Using DPU hardware like the AMD Pensando Distributed Services Card, server resources are freed up, and the distributed services can be accelerated. Now, enterprises can apply this architecture to bare-metal hosted services and virtualized environments to unify workload management and improve TCO.
The fully programmable AMD Pensando DPU is at the core of this shift toward software-defined infrastructure. The VMware vSphere Distributed Services Engine and AMD Pensando DPUs can help customers reduce operational costs by unifying workload management, improving performance by freeing up CPU resources, and providing an added layer of security by isolating infrastructure services from server tenant workloads. Early customers of vSphere Distributed Services Engine, accelerated by AMD Pensando DPUs, include a leading financial services provider, a multi-cloud solutions hoster, and a leading business applications company.

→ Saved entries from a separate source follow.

Lu2O2Te (space group P-3m1, #164) by r2SCAN+rVV10 -> ρ_calc 9.60 g cm⁻³, E_hull (compound itself excluded from the hull) 78 meV/atom, cohesion energy 6.61 eV atom⁻¹
Th2SeS3 (space group Pmn21) by rev-vdW-DF2 -> ρ_calc 7.73 g cm⁻³
sulvanite-type Cu3NbTe4 by r²SCAN -> ρ_calc 6.22 g cm⁻³, E_hull (compound itself excluded from the hull) -101 meV/atom, cohesion energy 3.76 eV atom⁻¹
LiNiCrO3 (space group C2/m) by r2SCAN+U -> ρ_calc 5.17 g cm⁻³, E_hull (compound itself excluded from the hull) 14 meV/atom
Cr2AlC MAX phase (space group P6_3/mmc, #194) by PBEsol -> ρ_calc 5.51 g cm⁻³, total density of states (TDOS) at EF 0.73 per eV per atom; vs lab value: density 5.24 g/cm³ (theoretical density from lattice parameters)
Ba2CoTiO6 (space group P-3m1) by r2SCAN+U -> ρ_calc 5.66 g cm⁻³, E_hull (compound itself excluded from the hull) 71 meV/atom
BAsO4 (space group I-42m, #121) by r2SCAN+rVV10 -> ρ_calc 4.20 g cm⁻³, E_hull (compound itself excluded from the hull) 184 meV/atom, cohesion energy 5.14 eV atom⁻¹; vs lab value: BAsO4 (I-4): density 3.64 g/cm³
NaNbO2 (space group P-6m2, #187) by r²SCAN -> ρ_calc 5.61 g cm⁻³, E_hull (compound itself excluded from the hull) 14 meV/atom, cohesion energy 5.75 eV atom⁻¹
Th5OsAs4 (space group P4/nmm, #129) by r²SCAN -> ρ_calc 10.21 g cm⁻³, E_hull (compound itself excluded from the hull) 25 meV/atom, cohesion energy 6.25 eV atom⁻¹, total density of states (TDOS) at EF 0.55 per eV per atom
Li2Si2O5 (space group Ccc2, #37) by r2SCAN+U+rVV10 -> ρ_calc 2.48 g cm⁻³; vs lab value: density 2.454 g/cm³ (orthorhombic)
Ta3WSiTe4 (space group C2/m, #12) by r2SCAN+rVV10 -> ρ_calc 9.03 g cm⁻³, E_hull (compound itself excluded from the hull) 8 meV/atom, cohesion energy 5.82 eV atom⁻¹, total density of states (TDOS) at EF 0.23 per eV per atom
LuOF (space group R-3m, #166) by r2SCAN+D4 -> ρ_calc 9.44 g cm⁻³, E_hull (compound itself excluded from the hull) 14 meV/atom
Lu2NiTiO6 (space group R3, #146) by r2SCAN+U -> ρ_calc 7.96 g cm⁻³, E_hull (compound itself excluded from the hull) 43 meV/atom
BaAl2Si2 (space group P-3m1, #164) by r²SCAN -> ρ_calc 3.39 g cm⁻³, E_hull (compound itself excluded from the hull) 29 meV/atom, cohesion energy 4.05 eV atom⁻¹, total density of states (TDOS) at EF 0.11 per eV per atom
Sc3NiSi3 (space group C2/m, #12) by r²SCAN -> ρ_calc 3.95 g cm⁻³, E_hull (compound itself excluded from the hull) -1 meV/atom, cohesion energy 5.28 eV atom⁻¹, total density of states (TDOS) at EF 0.47 per eV per atom
Y2MnCo3 (space group C2/c, #15) by r²SCAN -> ρ_calc 6.98 g cm⁻³, cohesion energy 4.38 eV atom⁻¹, total density of states (TDOS) at EF 0.46 per eV per atom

AMD’s Forrest Norrod, senior vice president, and general manager, Data Center Solutions Group, explained it this way:
“Performance, efficiency, and security are integral components of competitive offerings within cloud computing and hyperconverged infrastructure. VMware vSphere 8, running on AMD Pensando DPUs, is a key step in bringing the industry closer to composable hardware systems and truly pervasive heterogeneous computing. AMD is uniquely positioned in the industry to deliver performance, efficiency, and security with a distributed services platform currently deployed with major customers including Goldman Sachs, Microsoft Azure, NetApp, IBM Cloud, and Oracle Cloud.”

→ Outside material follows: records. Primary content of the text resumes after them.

- URuB4 [Cmmm], +3% uniaxial strain along [001]: MACE-MPA-0 (machine-learned potential) energy relative to the unstrained cell 10.54 meV/atom, uniaxial stress, positive in tension 11.90 GPa
- V3Cr5 [P4/mmm], -1% biaxial strain in the (110) plane: DFT-r2SCAN (remark: doubtful) energy relative to the unstrained cell 2.961 meV/atom
- Mg2TiO4 [Imma], -2.4% biaxial strain in the (010) plane, other dimensions held: PET-OMAD-S (machine-learned potential) energy relative to the unstrained cell 13.71 meV/atom, mean in-plane stress, positive in tension -8.899 GPa
- Sr4In2Zn6Sn3Ge5 [Fmm2], -1.5% biaxial strain in the (001) plane: PET-OMat-S (machine-learned potential) energy relative to the unstrained cell 2.207 meV/atom, mean in-plane stress, positive in tension -0.976 GPa
- W4Ru2CoCu [Amm2], +2% uniaxial strain along [001], other dimensions held: MACE-MPA-0 (machine-learned potential) energy relative to the unstrained cell 6.664 meV/atom, uniaxial stress, positive in tension 7.253 GPa
- NaCl-type InP, +1.6% uniaxial strain along [110]: PET-OMAD-S (machine-learned potential) energy relative to the unstrained cell 1.280 meV/atom, uniaxial stress, positive in tension 1.266 GPa
- hexagonal diamond Si [P63/mmc], +0.75% shear strain between [0001] and [1-100]: PET-OMat-S (machine-learned potential) energy relative to the unstrained cell 0.192 meV/atom, shear stress 0.406 GPa
- SnO2 [Fd-3m], +1.5% shear strain between [110] and [001]: rigid-ion Morse (force field) energy relative to the unstrained cell 0.783 meV/atom, shear stress 1.115 GPa
- C3Si [Pmma], +4.5% biaxial strain in the (001) plane, other dimensions held: DFT-r2SCAN energy relative to the unstrained cell 63.11 meV/atom, mean in-plane stress, positive in tension 25.62 GPa
- In2TeS [Ima2], +2.4% biaxial strain in the (001) plane: DFT-PBEsol energy relative to the unstrained cell 4.915 meV/atom, mean in-plane stress, positive in tension 1.151 GPa
- 51R-SiC [R3m], +2.4% uniaxial strain along [0001]: DFT-PBEsol energy relative to the unstrained cell 9.585 meV/atom, uniaxial stress, positive in tension 12.27 GPa
- Sr2Cu3O5 [Immm], +0.75% shear strain between [010] and [001]: PET-OMat-S (machine-learned potential) energy relative to the unstrained cell 0.182 meV/atom, shear stress 0.590 GPa
- NbCo4Pt [F-43m], +1.5% biaxial strain in the (001) plane: PET-OMat-S (machine-learned potential) energy relative to the unstrained cell 5.573 meV/atom, mean in-plane stress, positive in tension 4.609 GPa
- HgMg2Zn2SeTe4 [Cm], +2% biaxial strain in the (010) plane, other dimensions held: DFT-PBEsol energy relative to the unstrained cell 7.118 meV/atom, mean in-plane stress, positive in tension 1.881 GPa
- Ru2GeSi [P21], +1.2% biaxial strain in the (010) plane: PET-OMAD-S+D3(BJ) (machine-learned potential) energy relative to the unstrained cell 3.235 meV/atom, mean in-plane stress, positive in tension 3.284 GPa
- AuNi2InSn4 [P-3m1], -0.5% biaxial strain in the (11-20) plane: PET-MAD-S 1.6 (machine-learned potential) energy relative to the unstrained cell 0.447 meV/atom, mean in-plane stress, positive in tension -0.722 GPa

VMware’s Krish Prasad, senior vice president, and general manager, VMware Cloud Platform Business, added:
“Modern applications are driving workload-specific requirements into the infrastructure. This has led to the need to reimagine data center architecture with mainstream support for accelerators such as DPUs. With combined solutions featuring VMware vSphere 8 with Distributed Services Engine capabilities and AMD Pensando DPUs and EPYC CPUs, customers can improve infrastructure performance, boost infrastructure security and support the evolution of cloud infrastructure for modern applications.”

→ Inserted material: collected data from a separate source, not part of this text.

Ba2TiSnO6 in Amm2 by LAK => calculated E_g (direct) 3.629 eV
trigonal W₄SeTe₇ in No. 156 by rev-vdW-DF2 => calculated E_g (direct) 0.665 eV
CoCO3 in R-3c by PBE+U => calculated E_g (direct) 3.317 eV
monoclinic titanium tin oxide (Ti₂SnO₆) in No. 5 by GW (G0W0 from PBE) => calculated E_g (direct) 5.717 eV
tetragonal calcium tin zirconium oxide (CaSnZr₂O₆) in No. 123 by HSE06@PBE => calculated E_g (direct) 3.929 eV
CdCl2-type cadmium(II) bromide by DFT-LDA => calculated E_g (direct) 2.595 eV [experiment: band gap = 4.5 eV]
alpha-lithium metaaluminate, +2.4% equibiaxial strain in (0001) by HSE06 hybrid DFT => calculated E_g (direct) 7.745 eV
hexagonal boron nitride in No. 187, P = 8 GPa by HSE06@PBE => calculated E_g (direct) 5.628 eV [experiment: BN (hexagonal (layered), P63/mmc): smallest direct gap = 6.42 eV (film, 300 K, photocurrent excitation spectroscopy)]
rhombohedral lead tin titanium oxide (Pb₂SnTiO₆) in No. 160, +2% biaxial strain in (0001), no Poisson relaxation by HSE06 hybrid DFT => calculated E_g (direct) 3.822 eV
trigonal titania in No. 152, +1% uniaxial deformation along [0001] by rSCAN => calculated E_g (direct) 3.819 eV [experiment: unstrained TiO2 (anatase, I41/amd): smallest direct gap = 3.98 eV (experiment quoted from earlier work)]
tetragonal hafnium tin oxide (HfSnO₄) in No. 115, P = 3 GPa by GW (G0W0 from LDA) => calculated E_g (direct) 3.379 eV
Sb3GaSe4Te2, sheet, +6% biaxial strain in its plane by GLLB-SC => calculated E_g (direct) 1.090 eV
monoclinic Zr₂As₃PS₁₂ in No. 6 by DFT (PBE) => calculated E_g (direct) 1.138 eV
wurtzite aluminium phosphide in No. 186, +2% equibiaxial strain in (0001) by r2SCAN meta-GGA => calculated E_g (direct) 2.495 eV [experiment: unstrained AlP (cubic, F-43m): smallest direct gap = 3.6 eV (4.2 K, at Γ point)]
zinc-blende gallium(III) phosphide, -2% equibiaxial strain in (110) by PBEsol0 => calculated E_g (direct) 3.448 eV [experiment: unstrained GaP (zincblende, F-43m): smallest direct gap = 2.78 eV (300 K)]
HfMoO5 in I4mm by r2SCAN meta-GGA => calculated E_g (direct) 1.302 eV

Dell Technologies announced the launch of SmartDPU Software Solutions on the VxRail platform with a choice of DPUs from AMD Pensando and NVIDIA. HPE announced the launch of HPE ProLiant with VMware vSphere Distributed Services Engine based on DPUs from AMD Pensando. VMware reported rapid progress from other partners like Lenovo and Intel, bringing more solutions to the market and providing more choices.
Hardware specifications
Form Factor | Full-height, Half-length PCIe |
PCIe Interface | 16-lane PCIe Gen4.0 |
Network Ports | 2 ports QSFP56 |
Port Configurations | 2×50/100/200G, 4×50/100G |
Management Ports | 1x RJ45 100M/1G Ethernet |
Indicators | Port activity and link |
Power | 55-66W typical |
Cooling | Passive heatsink |
Airflow | 300 lfm airflow with DAC interface |
Temperature (°C) | 0 to 50 (Operational) -40 to 70 (Non-Operational) |
Humidity | 5 – 95% Relative |
MTBF (Hours) | 585,000 |
VMware also introduced several new features to vSphere 8 delivering the AMD Infinity Guard set of features, including the AMD Secure Encrypted Virtualization (SEV) and Secure Encrypted Virtualization – Encrypted State (SEV-ES) advanced technology features of AMD EPYC processors. AMD EPYC processors continue to offer high performance for traditional and next-gen workloads on VMware HCI powered by vSAN 8.
VMware vSphere 8 solutions from Dell Technologies and HPE, accelerated by AMD Pensando DPU, will be available in the coming months. AMD EPYC processor support for VMware vSphere 8 will be available upon launch.